Prosecutors will next week attempt to throw an unprecedented veil of secrecy over the appeal of the Lockerbie bomber.
The Crown Office will ask judges to bypass the defence team of Abdelbaset Ali Mohmed al Megrahi and appoint special security-vetted advocates to represent him in a court hearing to decide whether a previously confidential document should be made public.
If the bid for a closed-door session is successful, it would be the first time in Scotland that such a step has been taken in a criminal case.
However, the tactic will fuel suspicions that the Crown is going to unusual lengths to preserve the UK's current diplomatic relations with other nations.
The paperwork, which originated in an unknown foreign country, is thought to contain vital information about the electronic timer which detonated the bomb that killed 270 people in the skies over Lockerbie.
It is not known if political pressure has been exercised directly on the Crown, but there have been previous instances in the Megrahi case where Britain's changed attitudes to foreign states since 1988 have played a key role in the legal process.
Foreign Secretary David Miliband has already said the document should remain confidential.
It was uncovered during the three-year investigation of the Scottish Criminal Cases Review Commission, which resulted in the case being referred back to the courts for a new appeal last summer. The commission concluded the failure during the original trial to disclose the document could constitute a miscarriage of justice. Although the Crown allowed the commission to see the material, it has refused to disclose it to Megrahi's defence team.
The Crown's latest move is expected to anger further his lawyers, who believe the failure to disclose the document calls into question the ultimate right to a fair appeal.
The request will be made on Tuesday at the Court of Criminal Appeal when the decision on whether to grant the defence access to the document is to be debated.

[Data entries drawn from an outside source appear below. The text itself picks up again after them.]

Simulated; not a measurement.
{"formula": "YB12H12", "space_group": "C2/c", "property": "magnetic ground state among collinear orders", "method": {"name": "r²SCAN", "program": "dft", "known_error": "On insulators without a U in our tests, it told rightly whether a magnet has a net moment or is an antiferromagnet in 124 of 135, missed measured ordered moments by 0.4 μB on average, and gave an order to 9 of 22 that really have none. Its competing phases and elements may have used any of our builds. Put on one zero, their energies agreed within 0.13 meV per atom in nine of ten, but about one magnetic run in fifty ended in another state."}, "notes": ["The moments are spins alone, and a site's is that within a sphere whose radius is about 0.4 of its atom's shortest bond."], "caution": "Some of these results are doubtful; see the notes after them.", "values": {"magnetic_order": "antiferromagnetic", "kind_of_order_is_decided_in_this_method": true, "net_moment_μB_per_formula_unit": 0.0, "site_moments_μB": {"Y": [0.24, -0.24]}, "list_of_orders": [{"order": "the ground state's order (spins opposed in none of the Y–Y pairs at 6.68 Å, none at 7.03 Å and all at 7.11 Å)", "energy_meV_per_magnetic_atom": -7.2}, {"order": "spins opposed in none of the Y–Y pairs at 6.68 Å, all at 7.03 Å and all at 7.11 Å", "energy_meV_per_magnetic_atom": -6.0}, {"order": "spins opposed in all of the Y–Y pairs at 6.68 Å, half at 7.03 Å and half at 7.11 Å", "energy_meV_per_magnetic_atom": -5.4}, {"order": "spins opposed in all of the Y–Y pairs at 6.68 Å, half at 7.03 Å and all at 7.11 Å", "energy_meV_per_magnetic_atom": -5.0}, {"order": "parallel spins", "energy_meV_per_magnetic_atom": 0}]}, "structure": {"cell": {"a": 6.683, "b": 12.378, "c": 12.407, "beta": 91.78}, "sites": [["Y", "4e", 0, 0.1907, 0.25], ["B", "8f", 0.0429, 0.1408, 0.8867], ["B", "8f", 0.0874, 0.0258, 0.8051], ["B", "8f", 0.0889, 0.2567, 0.805], ["B", "8f", 0.1582, 0.2119, 0.6755], ["B", "8f", 0.1615, 0.0689, 0.6742], ["B", "8f", 0.2384, 0.1407, 0.7932], ["H", "8f", 0.0761, 0.1413, -0.0187], ["H", "8f", 0.0913, 0.3576, 0.1718], ["H", "8f", 0.1545, 0.0545, 0.3486], ["H", "8f", 0.1605, 0.3378, 0.8435], ["H", "8f", 0.2239, 0.4804, 0.3779], ["H", "8f", 0.2254, 0.2392, 0.3808]], "relaxed_in": "r²SCAN", "starting_structure": "a guess, made by putting other elements into another crystal's structure, and relaxing or resizing it with learned potentials"}, "ground_state": {"method": "r²SCAN", "program": "dft", "energy_above_hull_meV_per_atom": 0}, "notes_on_the_results": {"notes": ["By their coarse meshes of k-points, the list's energies can be several meV off.", "In a separate calculation of its elastic constants at 0 K, a strain lowered the structure's energy, so it came out mechanically unstable. These values are for it undistorted.", "Spins are parallel out to 7.03 Å, and opposed in all of the Y–Y pairs at 7.11 Å and in all at 7.29 Å. The spins form alternating (001) layers, 6.2 Å apart. With its spins parallel, the net moment is 1.00 μB per formula unit, which counts the spin outside the spheres too.", "This is the lowest state found from 15 collinear starts. The list's distances and energies, per Y, are from rougher runs with fewer k-points, on the structure relaxed from parallel spins. With the two compared states relaxed and with the full k-points, this state lies 7.7 meV per Y below parallel spins. The list leaves out further states, from −4.6 up.", "Where a spin is spread over several atoms, as here, the gap in r²SCAN was typically about half of HSE06's in our tests."]}}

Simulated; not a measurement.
{"formula": "YIr", "space_group": "Pm-3m", "property": "a calculation that gave no result", "of": {"calculation": "magnetocrystalline anisotropy", "settings": {"functional": "r2SCAN", "self-consistent": false}}, "method": {"name": "magnetocrystalline anisotropy, for the crystal as relaxed in r²SCAN", "program": "dft"}, "caution": "The crystal's structure or ground state is in some doubt; see the notes after the results.", "structure": {"cell": {"a": 3.417}, "sites": [["Y", "1a", 0, 0, 0], ["Ir", "1b", 0.5, 0.5, 0.5]], "relaxed_in": "r²SCAN", "starting_structure": "a measured one from the Crystallography Open Database"}, "ground_state": {"method": "r²SCAN", "program": "dft", "energy_above_hull_meV_per_atom": 0, "magnetic_order": "antiferromagnetic", "kind_of_order_is_decided_in_this_method": false}, "notes_on_the_results": {"notes": ["The anisotropy is not settled, since the spins' response to spin–orbit coupling could not be solved.", "The remaining notes are on the crystal's structure and ground state.", "The magnetic order is undecided, since the lowest states are too close to rank with confidence. DFT often gives a metal weak moments that the real one lacks, so this one's may not be real.", "In its magnetic order, a distortion strains the crystal by up to 0.9%, which is averaged out in the structure that is given."]}, "run_times": {"this_calculation": ["r²SCAN single point with force-theorem magnetic anisotropy, stopped by an error (4 atoms, 486 k-points, spin-polarised): 11 s on 16 vCPUs (AMD EPYC)."]}}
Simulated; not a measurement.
{"formula": "Ba2MnMoO6", "space_group": "R-3m", "property": "effective masses", "method": {"name": "r²SCAN+U without spin–orbit coupling or phonons, as the bare bands' conductivity masses, averaged over each edge's carriers at 300 K", "program": "The DFT code and BoltzTraP2 26.3.1"}, "notes": ["A carrier's mass is the harmonic mean over directions.", "The distance to the next band is the least at one k-point, among the states within 0.1 eV of the edge.", "The masses are averaged over magnetic domains.", "The moments are held in their order, which a real crystal may have lost at 300 K. Another order, even of nearly the same energy, can halve or double a heavy mass.", "These masses can depend strongly on the U, and with the same U two codes differed by a quarter in one of our tests. Real carriers in such a crystal may hop as small polarons, which are left out.", "The remaining notes are on the crystal's structure and ground state.", "In our tests on oxides of divalent Mn or Ni, the gap in r²SCAN with a U was mostly too narrow, by up to 1.8 eV.", "r²SCAN+U can choose the wrong magnetic order, or give one to a crystal that really has none."], "caution": "Some of these results are doubtful; see the notes after them.", "values": {"electron_mass_mₑ": 1.8, "electron_masses_by_direction_mₑ": {"in the ab plane": 1.8, "along c": 1.9}, "electron_density_of_states_mass_mₑ": 1.7, "effective_density_of_conduction_states_at_300_K_per_cm3": 5.8e+19, "distance_to_the_next_conduction_band_of_its_spin_eV": 0.05, "hole_mass_mₑ": 4.5, "hole_masses_by_direction_mₑ": {"in the ab plane": 3.6, "along c": 8.5}, "hole_density_of_states_mass_mₑ": 5.6, "effective_density_of_valence_states_at_300_K_per_cm3": 3.3e+20, "distance_to_the_next_valence_band_of_its_spin_eV": 0.01}, "structure": {"cell": {"a": 5.856, "c": 28.857}, "sites": [["Ba", "6c", 0, 0, 0.1288], ["Ba", "6c", 0, 0, 0.2809], ["Mn", "6c", 0, 0, 0.4036], ["Mo", "3a", 0, 0, 0], ["Mo", "3b", 0, 0, 0.5], ["O", "18h", 0.154, 0.846, 0.0385], ["O", "18h", 0.1537, 0.8463, 0.4606]], "relaxed_in": "r²SCAN+U (U = 1.7 eV on Mn and 2.7 eV on Mo)", "starting_structure": "a calculated one from the Alexandria database"}, "ground_state": {"method": "r²SCAN+U", "program": "dft", "energy_above_hull_meV_per_atom": 52, "magnetic_order": "antiferromagnetic"}, "notes_on_the_results": {"notes": ["The magnetic cell is twice as large as the crystal's primitive cell. That folds the bands, so the next band can be the same one, brought from another wavevector.", "The remaining notes are on the crystal's structure and ground state.", "The crystal lies 52 meV per atom above another structure of this formula, a measured one (COD 7222334) in space group Fm-3m.", "In rougher runs, whose k-points may differ, another magnetic order lies only 1.6 meV per Mn above the one that is given, and has a gap in r²SCAN+U that is about 0.4 eV wider."], "on_the_method": {"known_error": "We have no test on magnets or on bands as narrow as its holes', whose masses depend strongly on the functional and the U, and whose real carriers often hop as small polarons."}}, "run_times": {"this_property": ["r²SCAN+U single point with band energies, 5 runs (40 atoms, 100 k-points, spin-polarised): from 53 s (bands at 33 k-points) to 4.9 min (bands at 320 k-points) on 16 vCPUs, summing to 17 min.", "BoltzTraP2, band interpolation and Boltzmann transport (40 atoms, 20 bands, 487 irreducible k-points): 9 s on 4 vCPUs (AMD EPYC).", "Together these used 4.5 vCPU-hours."]}}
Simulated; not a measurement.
{"formula": "TlHF3", "space_group": "C2/c", "property": "orbital make-up of the electronic states", "method": {"name": "r²SCAN, with Löwdin's projections of the states", "program": "our DFT code", "known_error": "In our tests on 61 crystals, our DFT code and VASP agreed within 0.05 eV on a centre and 1 point on a share nine times in ten, but another choice of orbitals often changes a share by 10 to 60% of itself, and typically moves a centre by 0.1 eV, or by 0.3 for an early metal's d and 0.7 for a metal's p."}, "notes": ["Our DFT code projects the states on free atoms' orbitals, made orthogonal by Löwdin's method, and our own script averages over energy, so counts and shares are approximate.", "A shell's centre is the mean energy of the middle 80% of its filled states, over all its element's atoms, and its marks are the means around their 10% and 90% points. Its count includes its share of the bonds, so a formally empty shell has one too.", "What a shell has below the lowest energy that is counted, as in the 2s bands of N, O and F, is left out, so its count can be short.", "Energies are from the valence-band top, and states are counted down to −12 eV, or −17 for Tl 6s. A shell may have gaps between its marks, so its centre is a mean and needn't be a level. Weight in a distant band can pull a mark far out, and the centre too.", "The shares of the highest filled and the lowest empty state are means over any states that are degenerate with them. Those within 0.3 eV can differ, since a flatter band nearby can outweigh that state.", "The rest of the states lies in shells that aren't named, such as most elements' outer s, or in no orbital, as between the atoms.", "These states are calculated without spin–orbit coupling, which would split Tl 6p.", "The remaining notes are on the crystal's structure and ground state.", "The gap of a halide in r²SCAN is typically 25 to 35% too narrow, by our tests."], "structure": {"cell": {"a": 9.312, "b": 10.395, "c": 5.688, "beta": 106.37}, "sites": [["Tl", "4e", 0, 0.0951, 0.25], ["Tl", "4e", 0, 0.6062, 0.25], ["H", "8f", 0.251, 0.2, 0.778], ["F", "8f", 0.1162, 0.2888, 0.0996], ["F", "8f", 0.1378, 0.202, 0.6766], ["F", "8f", 0.1413, 0.4592, 0.5279]], "relaxed_in": "r²SCAN", "starting_structure": "a calculated one from the Alexandria database"}, "values": {"filled_shells": {"Tl 6s": {"electrons_per_atom": 1.2, "centre_eV": -3.22, "lower_mark_eV": -6.4, "upper_mark_eV": -0.3}, "Tl 6p": {"electrons_per_atom": 0.5, "centre_eV": -3.65, "lower_mark_eV": -5.9, "upper_mark_eV": -1.5}, "H 1s": {"electrons_per_atom": 0.3, "centre_eV": -7.23, "lower_mark_eV": -8.3, "upper_mark_eV": -5.9}, "F 2p": {"electrons_per_atom": 5.6, "centre_eV": -3.26, "lower_mark_eV": -6.4, "upper_mark_eV": -2.1}}, "shares_within_0.3_eV_of_the_valence_band_top_percent": {"Tl 6s": 71, "F 2p": 25, "Tl 6p": 2, "the rest": 2}, "shares_within_0.3_eV_of_the_conduction_band_bottom_percent": {"Tl 6s": 54, "F 2p": 30, "Tl 6p": 8, "H 1s": 1, "the rest": 7}, "shares_of_the_highest_filled_state_percent": {"Tl 6s": 73, "F 2p": 25, "the rest": 1}, "shares_of_the_lowest_empty_state_percent": {"Tl 6s": 52, "F 2p": 29, "Tl 6p": 10, "H 1s": 1, "the rest": 7}}, "ground_state": {"method": "r²SCAN", "program": "our DFT code", "energy_above_hull_meV_per_atom": 47, "magnetic_order": "none"}, "run_times": {"this_property": ["Our DFT code, r²SCAN single point with density of states (20 atoms, 80 k-points, 640-point k-mesh for the density of states): 41 s on 16 vCPUs (Intel Xeon)."]}}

The Crown is expected to ask for the hearing to be held behind closed doors in the absence of the defence, who would be represented by special advocates. Public Interest Immunity hearings of this kind in criminal cases have previously been held only south of the border, where there is a statutory system in place, and a list of special advocates.
Megrahi's defence team has made it clear that it needs to see the document in order to proceed with the appeal, and has accused the UK Government of "interference" in the appeal.

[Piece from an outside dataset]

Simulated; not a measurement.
{"formula": "Ba2SrAu2", "space_group": "P4/mbm", "property": "orbital make-up of the electronic states", "method": {"name": "r²SCAN, with Löwdin's projections of the states", "program": "our DFT code", "known_error": "In our tests on 61 crystals, our DFT code and VASP agreed within 0.05 eV on a centre and 1 point on a share nine times in ten, but another choice of orbitals often changes a share by 10 to 60% of itself, and typically moves a centre by 0.1 eV, or by 0.3 for an early metal's d and 0.7 for a metal's p."}, "notes": ["Our DFT code projects the states on free atoms' orbitals, made orthogonal by Löwdin's method, and our own script averages over energy, so counts and shares are approximate.", "A shell's centre is the mean energy of the middle 80% of its filled states, over all its element's atoms, and its marks are the means around their 10% and 90% points. Its count includes its share of the bonds, so a formally empty shell has one too.", "Energies are from the Fermi level, and states are counted down to −12 eV, or −17 for Ba 5p. A shell may have gaps between its marks, so its centre is a mean and needn't be a level. Weight in a distant band can pull a mark far out, and the centre too.", "Densities of states are of both spins, and are converged to about 5%, except beside narrow peaks and in dips. Those at the Fermi level are averaged over about 0.1 eV, so beside a steep edge they take in its tail.", "The rest of the states lies in shells that aren't named, such as most elements' outer s, or in no orbital, as between the atoms. Most metals' empty p shells aren't projected on, so their neighbours' counts and shares take in part of that weight.", "The empty d shells of Ba and Sr are projected on for the shares, and not for the counts.", "The d shells of Ba and Sr are wide enough to take in part of the neighbours' states, so their weight at the Fermi level can be too high.", "These states are calculated without spin–orbit coupling, which would split Au 5d and Ba 5p."], "structure": {"cell": {"a": 8.8, "c": 4.646}, "sites": [["Ba", "4g", 0.1555, 0.6555, 0], ["Sr", "2b", 0, 0, 0.5], ["Au", "4h", 0.3555, 0.8555, 0.5]], "relaxed_in": "r²SCAN", "starting_structure": "a calculated one from the Open Quantum Materials Database"}, "values": {"filled_shells": {"Ba 5p": {"electrons_per_atom": 6.0, "centre_eV": -14.34, "lower_mark_eV": -14.6, "upper_mark_eV": -14.2}, "Au 5d": {"electrons_per_atom": 9.9, "centre_eV": -4.63, "lower_mark_eV": -4.9, "upper_mark_eV": -4.4}}, "states_at_the_fermi_level_per_eV_per_atom": 0.71, "mean_states_per_eV_per_atom_in_ranges_from_the_fermi_level": {"−1.5 to 0 eV": 0.5, "−0.3 to 0 eV": 0.72, "0 to 0.3 eV": 0.65, "0 to 1.5 eV": 1.13}, "shares_at_the_fermi_level_percent": {"Ba 5d": 46, "Sr 4d": 21, "Au 5d": 2, "the rest": 32}, "states_at_the_fermi_level_per_eV_per_atom_of_its_element": {"Ba 5d": 0.8, "Sr 4d": 0.73, "Au 5d": 0.035}}, "ground_state": {"method": "r²SCAN", "program": "our DFT code", "energy_above_hull_meV_per_atom": 16, "magnetic_order": "none"}, "notes_on_the_results": {"notes": ["Within 1.5 eV of the Fermi level the density of states, per eV and atom and averaged over about 0.1 eV, is highest (1.85) at +0.65 eV. It stays above half of that from +0.43 to +1.18 eV. Within 1.5 eV of the Fermi level it is lowest (0.21) at −0.70 eV."]}, "run_times": {"this_property": ["Our DFT code, r²SCAN single point with density of states, 2 runs (10 atoms, 128 k-points, 896-point k-mesh for the density of states): 17 to 26 s each on 16 vCPUs (AMD EPYC).", "Of these, the runs added for the analysis of the shells (methods run: r²SCAN) used 4.5 vCPU-minutes.", "Of these, the runs added for the analysis of the Fermi level (methods run: r²SCAN) used 6.9 vCPU-minutes.", "A calculation may also rest on runs that weren't added for it."]}}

If the prosecution denies access to the paper, Megrahi's lawyers are expected to argue that the conviction should be quashed because, without it, their client's right to a fair trial would be breached.

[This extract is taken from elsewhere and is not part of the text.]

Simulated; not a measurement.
{"formula": "Ba2Nb5O9", "space_group": "P4/mmm", "property": "electron–phonon coupling and superconductivity", "method": {"name": "Harmonic phonons and their coupling to the electrons by linear response in r²SCAN, without spin–orbit coupling, and then the isotropic Eliashberg equations, with an assumed μ* of 0.13, the conventional value (arXiv:cond-mat/9604124), which we take at the phonons' root mean square energy", "program": "dft", "known_error": "In our tests on 39 superconductors it gave 0.3 to 5.5 times the measured transition temperature, and typically 1.3 times, on 20 its λ was typically 1.5 times the value inferred from experiment, and a few metals that hardly superconduct, or don't, got transitions of up to 12 K."}, "notes": ["The mesh of phonons stands for a supercell 12 Å wide. The electrons' smearing of 0.4 eV, with which the phonons were calculated, can hide a weak charge-density wave. For the sums over the Fermi surface, the phonons and their coupling were interpolated onto a much denser mesh.", "A transition temperature of zero means that none was found down to 0.1 K."], "caution": "Some of these results are doubtful; see the notes after them.", "values": {"electron_phonon_coupling_lambda": 0.21, "lambda_by_the_element_that_moves": {"Ba": 0.01, "Nb": 0.09, "O": 0.11}, "three_lowest_branches_share_of_lambda_percent": 3, "most_strongly_coupled_share_of_the_zone_that_gives_half_of_lambda_percent": 41, "superconducting_temperature_K": 0.0, "superconducting_temperature_at_other_mu_star_K": {"0.10": 0, "0.16": 0}, "superconducting_temperature_anisotropic_K": 1.7, "sommerfeld_coefficient_with_phonon_enhancement_mJ_per_K2_per_mol_of_formula_units": 6.6, "states_of_both_spins_at_fermi_level_per_eV_per_atom": 0.15, "plasma_energy_eV": 3.1, "root_mean_square_fermi_speed_1e6_m_per_s": 0.58, "coupling_weighted_logarithmic_mean_phonon_energy_meV": 33, "coupling_weighted_root_mean_square_phonon_energy_meV": 42, "lambda_times_mean_square_phonon_energy_meV2": 360, "phonon_energy_below_which_half_of_lambda_lies_meV": 32, "highest_phonon_energy_meV": 84}, "structure": {"cell": {"a": 4.179, "c": 12.246}, "sites": [["Ba", "2g", 0, 0, 0.1681], ["Nb", "1c", 0.5, 0.5, 0], ["Nb", "2e", 0, 0.5, 0.5], ["Nb", "2h", 0.5, 0.5, 0.337], ["O", "1b", 0, 0, 0.5], ["O", "2f", 0, 0.5, 0], ["O", "2h", 0.5, 0.5, 0.1606], ["O", "4i", 0, 0.5, 0.3273]], "relaxed_in": "r²SCAN", "starting_structure": "a measured one from the Crystallography Open Database"}, "ground_state": {"method": "r²SCAN", "program": "dft", "energy_above_hull_meV_per_atom": 0, "magnetic_order": "none"}, "notes_on_the_results": {"notes": ["The anisotropic transition temperature is from equations that let the gap vary over the Fermi surface, and follow the density of states away from the Fermi level. Its large difference from the isotropic one may rest on the coupling between a few states, which the mesh may not resolve.", "With an eighth of the points on the mesh for the Fermi surface, λ comes out within 1%. The full mesh's density of states is within 3% of the converged one. The phonons' own mesh wasn't refined. The phonons were calculated directly at none of the wavevectors that would double the primitive cell, so an instability there could be missed."]}, "run_times": {"this_property": ["r²SCAN single point, 2 runs (16 atoms): 9 s (50 k-points) and 41 s (392 k-points) on 4 vCPUs.", "r²SCAN relaxation (16 atoms, 243 k-points, 3 steps): 17 s on 4 vCPUs (Intel Xeon 6975P-C).", "r²SCAN DFPT electron–phonon coupling with its ground state, Boltzmann resistivity and Eliashberg equations (16 atoms, 243 k-points, 9-point q-mesh, 4,608-point fine k- and q-mesh): 2.7 h on 60 vCPUs (Intel Xeon).", "Together these used 160 vCPU-hours."]}}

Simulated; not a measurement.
{"formula": "Cu", "space_group": "Fm-3m", "property": "sound speeds, the Debye temperature, and rough estimates of the thermal conductivity", "method": {"name": "Christoffel's equation for sound, starting from the crystal as relaxed in BLYP", "program": "dft", "run_in": "BLYP", "by_quantity": ["Debye temperature, longitudinal speed of sound, transverse speed of sound: BLYP, from the elastic constants"], "in_general": "The elastic constants, from strained cells in the ground state's own method, give the speeds and the Debye temperature. Cahill's model gives the conductivity of a glass, and Slack's formula a rough one for the crystal, with no scattering calculated and the anharmonicity guessed from Poisson's ratio. In our test on 51 measured crystals, with r²SCAN's elastic constants, Slack's was typically off by a factor of 2.6, either way. The ground state's own program gives the stresses. Our own scripts fit the elastic constants to them, and apply the published formulas."}, "values": {"longitudinal_sound_speed_of_a_polycrystal_in_km/s": 4.45, "shear_sound_speed_of_a_polycrystal_in_km/s": 2.1, "Debye_mean_of_the_sound_speeds_in_km/s": 2.34, "highest_sound_speed_in_any_direction_in_km/s": 4.74, "lowest_sound_speed_in_any_direction_in_km/s": 1.59, "acoustic_impedance_of_a_polycrystal_in_MRayl": 37.0, "Debye_temperature_from_the_elastic_constants_in_K": 299, "least_lattice_thermal_conductivity_at_300_K_by_Cahill's_model_in_W/(m_K)": 0.81, "lattice_thermal_conductivity_at_300_K_by_Slack's_formula_in_W/(m_K)": null}, "structure": {"cell": {"a": 3.702}, "sites": [["Cu", "4a", 0, 0, 0]], "relaxed_in": "BLYP", "starting_structure": "a measured one from the Crystallography Open Database"}, "notes_on_the_results": {"notes": ["Sound, from the elastic constants by the DFT code's BLYP: in a polycrystal 4.45 km/s lengthwise and 2.10 in shear, from a bulk modulus of 116 GPa, a shear modulus of 36.8 GPa and a density of 8.32 g/cm³. Its acoustic impedance is 37.0 MRayl.", "The three waves' speeds in km/s are 4.16, 2.54 and 2.54 along a. Over all directions they range from 1.59 to 4.74.", "Debye temperature: 299 K, from a mean speed of 2.34 km/s, which is over the single crystal's directions and weights the slowest waves most.", "Cahill's model gives 0.81 W/(m K) at 300 K for the conductivity that its lattice would have as a glass, which is roughly the least that it could have.", "In BLYP it is a metal, whose electrons carry and scatter heat, so Slack's estimate is left out."]}, "run_times": {"this_calculation": ["BLYP relaxation in a fixed cell for the elastic constants, 2 runs (1 atom, 31×31×31 k-mesh, 1 step): 8 to 10 s each on 4 vCPUs (AMD EPYC)."]}}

One legal expert said: "This is entirely unprecedented in Scotland."
A spokesman for the Crown Office said the court hearing is to be from from May 27 to 29 in Edinburgh. "It is not possible to provide further comment," he said.
[RB: It was, of course, the UK Government (represented by the then Advocate General for Scotland, Lord Davidson of Glen Clova QC) not the Lord Advocate or the Crown Office, that sought the appointment of a special security-vetted advocate. The court ultimately (and utterly wrongly) acceded to the request. If a further appeal takes place in consequence of the current application to the Scottish Criminal Cases Review Commission, will the present UK government adopt the same attitude? And, if so, will a differently constituted judicial bench be as supine as its predecessor? By the time those become live issues it is to be hoped that Prime Minister David Cameron will have got round to appointing an Advocate General -- at the time of writing the only ministerial office yet to be filled in the new UK administration.]